What's Above Your Fold?
Disabled American Veterans's letter has a personalized message to me at the top with swipes of yellow highlighter over it: "Kimberly, your contribution of $27 means so much to the 137,265 disabled vets in [your state]." Flipping past that I found a bunch of DAV's hallmark premiums, a daily planner, metallic "Made in America" flag stickers, and a coated sheet with a punch-out bookmark and credit card-sized calendar. All very colorful components and not much copy visible, it's all about the goodies.

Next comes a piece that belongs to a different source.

0.8337, 0.5477], ["Ga", 0.4995, 0.3333, 0.5475], ["Ga", 0.6667, 0.6665, 0.5472], ["Ga", 0.8315, 0.0001, 0.5461], ["Ga", 0.6649, 0.1651, 0.5474], ["Ga", 0.8325, 0.4987, 0.5465], ["Ga", 0.9995, 0.8313, 0.546], ["Ga", 0.9998, 0.3334, 0.5473], ["N", 0.0, 0.5, 0.5329], ["N", 0.1667, 0.8333, 0.5329], ["N", 0.0, 0.0, 0.5329], ["N", 0.1667, 0.3333, 0.5329], ["N", 0.3333, 0.6667, 0.5329], ["N", 0.3333, 0.1667, 0.5329], ["N", 0.5, 0.5, 0.5329], ["N", 0.6667, 0.8333, 0.5329], ["N", 0.5, 0.0, 0.5329], ["N", 0.6667, 0.3333, 0.5329], ["N", 0.8333, 0.6667, 0.5329], ["N", 0.8333, 0.1667, 0.5329], ["Ga", 0.0, 0.5, 0.4909], ["Ga", 0.1667, 0.8333, 0.4909], ["Ga", 0.0, 0.0, 0.4909], ["Ga", 0.1667, 0.3333, 0.4909], ["Ga", 0.3333, 0.6667, 0.4909], ["Ga", 0.3333, 0.1667, 0.4909], ["Ga", 0.5, 0.5, 0.4909], ["Ga", 0.6667, 0.8333, 0.4909], ["Ga", 0.5, 0.0, 0.4909], ["Ga", 0.6667, 0.3333, 0.4909], ["Ga", 0.8333, 0.6667, 0.4909], ["Ga", 0.8333, 0.1667, 0.4909], ["N", 0.1667, 0.6667, 0.4772], ["N", 0.3333, 1.0, 0.4772], ["N", 0.1667, 0.1667, 0.4772], ["N", 0.3333, 0.5, 0.4772], ["N", 0.5, 0.8333, 0.4772], ["N", 0.5, 0.3333, 0.4772], ["N", 0.6667, 0.6667, 0.4772], ["N", 0.8333, 1.0, 0.4772], ["N", 0.6667, 0.1667, 0.4772], ["N", 0.8333, 0.5, 0.4772], ["N", 0.0, 0.8333, 0.4772], ["N", 1.0, 0.3333, 0.4772], ["Ga", 0.1667, 0.6667, 0.4351], ["Ga", 0.3333, 1.0, 0.4351], ["Ga", 0.1667, 0.1667, 0.4351], ["Ga", 0.3333, 0.5, 0.4351], ["Ga", 0.5, 0.8333, 0.4351], ["Ga", 0.5, 0.3333, 0.4351], ["Ga", 0.6667, 0.6667, 0.4351], ["Ga", 0.8333, 1.0, 0.4351], ["Ga", 0.6667, 0.1667, 0.4351], ["Ga", 0.8333, 0.5, 0.4351], ["Ga", 0.0, 0.8333, 0.4351], ["Ga", 1.0, 0.3333, 0.4351], ["N", 0.0, 0.5, 0.4214], ["N", 0.1667, 0.8333, 0.4214], ["N", 0.0, 0.0, 0.4214], ["N", 0.1667, 0.3333, 0.4214], ["N", 0.3333, 0.6667, 0.4214], ["N", 0.3333, 0.1667, 0.4214], ["N", 0.5, 0.5, 0.4214], ["N", 0.6667, 0.8333, 0.4214], ["N", 0.5, 0.0, 0.4214], ["N", 0.6667, 0.3333, 0.4214], ["N", 0.8333, 0.6667, 0.4214], ["N", 0.8333, 0.1667, 0.4214], ["Ga", 0.0, 0.5, 0.3794], ["Ga", 0.1667, 0.8333, 0.3794], ["Ga", 0.0, 0.0, 0.3794], ["Ga", 0.1667, 0.3333, 0.3794], ["Ga", 0.3333, 0.6667, 0.3794], ["Ga", 0.3333, 0.1667, 0.3794], ["Ga", 0.5, 0.5, 0.3794], ["Ga", 0.6667, 0.8333, 0.3794], ["Ga", 0.5, 0.0, 0.3794], ["Ga", 0.6667, 0.3333, 0.3794], ["Ga", 0.8333, 0.6667, 0.3794], ["Ga", 0.8333, 0.1667, 0.3794], ["N", 0.1667, 0.6667, 0.3656], ["N", 0.3333, 1.0, 0.3656], ["N", 0.1667, 0.1667, 0.3656], ["N", 0.3333, 0.5, 0.3656], ["N", 0.5, 0.8333, 0.3656], ["N", 0.5, 0.3333, 0.3656], ["N", 0.6667, 0.6667, 0.3656], ["N", 0.8333, 1.0, 0.3656], ["N", 0.6667, 0.1667, 0.3656], ["N", 0.8333, 0.5, 0.3656], ["N", 0.0, 0.8333, 0.3656], ["N", 1.0, 0.3333, 0.3656], ["H", 0.3333, 1.0, 0.3437], ["H", 0.1667, 0.1667, 0.3437], ["H", 0.3333, 0.5, 0.3437], ["H", 0.5, 0.8333, 0.3437], ["H", 0.6667, 0.6667, 0.3437], ["H", 0.6667, 0.1667, 0.3437], ["H", 0.8333, 0.5, 0.3437], ["H", 0.0, 0.8333, 0.3437], ["H", 1.0, 0.3333, 0.3437], ["Ga", 0.0062, 0.5024, 0.002], ["Ga", 0.1589, 0.827, 0.9983], ["Ga", 0.0092, 0.0008, 0.9976], ["Ga", 0.164, 0.3333, 0.0038], ["Ga", 0.3378, 0.6707, 0.0033], ["Ga", 0.3367, 0.1788, 0.9975], ["Ga", 0.5, 0.5038, 0.0035], ["Ga", 0.6722, 0.8394, 0.9999], ["Ga", 0.4955, 0.0038, 0.9983], ["Ga", 0.6719, 0.3352, 0.9995], ["Ga", 0.829, 0.6616, 0.9991], ["Ga", 0.8291, 0.1601, 0.9994], ["N", 0.1701, 0.669, 0.0153], ["N", 0.3264, 0.0016, 0.0115], ["N", 0.1693, 0.1677, 0.0138], ["N", 0.3316, 0.5013, 0.0159], ["N", 0.5059, 0.8423, 0.0134], ["N", 0.5067, 0.3371, 0.0138], ["N", 0.6684, 0.6719, 0.0141], ["N", 0.8425, 0.0016, 0.0131], ["N", 0.6648, 0.1664, 0.0131], ["N", 0.8379, 0.501, 0.0136], ["N", 0.9953, 0.8293, 0.0128], ["N", 0.992, 0.3295, 0.0145], ["Ga", 0.1668, 0.6676, 0.0565], ["Ga", 0.3321, 0.0001, 0.0544], ["Ga", 0.167, 0.1654, 0.0556], ["Ga", 0.333, 0.5004, 0.0571], ["Ga", 0.5019, 0.8359, 0.0556], ["Ga", 0.5007, 0.3326, 0.0557], ["Ga", 0.6679, 0.6684, 0.0559], ["Ga", 0.8356, 0.0005, 0.0551], ["Ga", 0.6663, 0.1666, 0.0552], ["Ga", 0.8336, 0.5002, 0.0557], ["Ga", 0.9993, 0.8329, 0.0549], ["Ga", 0.9977, 0.3323, 0.0562], ["N", 0.0, 0.5, 0.0695], ["N", 0.1667, 0.8333, 0.0695], ["N", 0.0, 0.0, 0.0695], ["N", 0.1667, 0.3333, 0.0695], ["N", 0.3333, 0.6667, 0.0695], ["N", 0.3333, 0.1667, 0.0695], ["N", 0.5, 0.5, 0.0695], ["N", 0.6667, 0.8333, 0.0695], ["N", 0.5, 0.0, 0.0695], ["N", 0.6667, 0.3333, 0.0695], ["N", 0.8333, 0.6667, 0.0695], ["N", 0.8333, 0.1667, 0.0695], ["Ga", 0.0, 0.5, 0.1115], ["Ga", 0.1667, 0.8333, 0.1115], ["Ga", 0.0, 0.0, 0.1115], ["Ga", 0.1667, 0.3333, 0.1115], ["Ga", 0.3333, 0.6667, 0.1115], ["Ga", 0.3333, 0.1667, 0.1115], ["Ga", 0.5, 0.5, 0.1115], ["Ga", 0.6667, 0.8333, 0.1115], ["Ga", 0.5, 0.0, 0.1115], ["Ga", 0.6667, 0.3333, 0.1115], ["Ga", 0.8333, 0.6667, 0.1115], ["Ga", 0.8333, 0.1667, 0.1115], ["N", 0.1667, 0.6667, 0.1253], ["N", 0.3333, 1.0, 0.1253], ["N", 0.1667, 0.1667, 0.1253], ["N", 0.3333, 0.5, 0.1253], ["N", 0.5, 0.8333, 0.1253], ["N", 0.5, 0.3333, 0.1253], ["N", 0.6667, 0.6667, 0.1253], ["N", 0.8333, 1.0, 0.1253], ["N", 0.6667, 0.1667, 0.1253], ["N", 0.8333, 0.5, 0.1253], ["N", 0.0, 0.8333, 0.1253], ["N", 1.0, 0.3333, 0.1253], ["Ga", 0.1667, 0.6667, 0.1673], ["Ga", 0.3333, 1.0, 0.1673], ["Ga", 0.1667, 0.1667, 0.1673], ["Ga", 0.3333, 0.5, 0.1673], ["Ga", 0.5, 0.8333, 0.1673], ["Ga", 0.5, 0.3333, 0.1673], ["Ga", 0.6667, 0.6667, 0.1673], ["Ga", 0.8333, 1.0, 0.1673], ["Ga", 0.6667, 0.1667, 0.1673], ["Ga", 0.8333, 0.5, 0.1673], ["Ga", 0.0, 0.8333, 0.1673], ["Ga", 1.0, 0.3333,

The first thing I saw in both UNICEF and World Wildlife Fund (WWF) packages was an image of the back-end premium offered. UNICEF's is a buckslip about the T-shirt inserted in front of the letter. WWF's zippered cooler bag's headline and photo take up the entire top panel of the letter.
The piece from Sierra Club is an everything-but-the-kitchen-sink package, and looking inside the first thing I noticed was a colorful glossy insert that turns out to be a big map of the United States. It's surrounded by several inserts, one of which is a slick about the back-end backpack premium, a buckslip about a special $19 renewal rate offer, a buckslip about founder John Muir, and somewhere in the middle, the letter.
From the Democratic Senatorial Campaign Committee, a headline below Vice President Joe Biden's name reads, "FIVE — The number of races Republicans need to win this year to seize full control of the federal government." If that doesn't grab Democratic donors' attention, I don't know what would.
Don't let this happen to you
Here I don't name names, but in several cases the first and only thing I saw when I thumbed open the carrier was either a return envelope or nothing more than a logo and "Dear Friend" or "Dear Ms. Seville." The letter copy was all below the fold, hidden.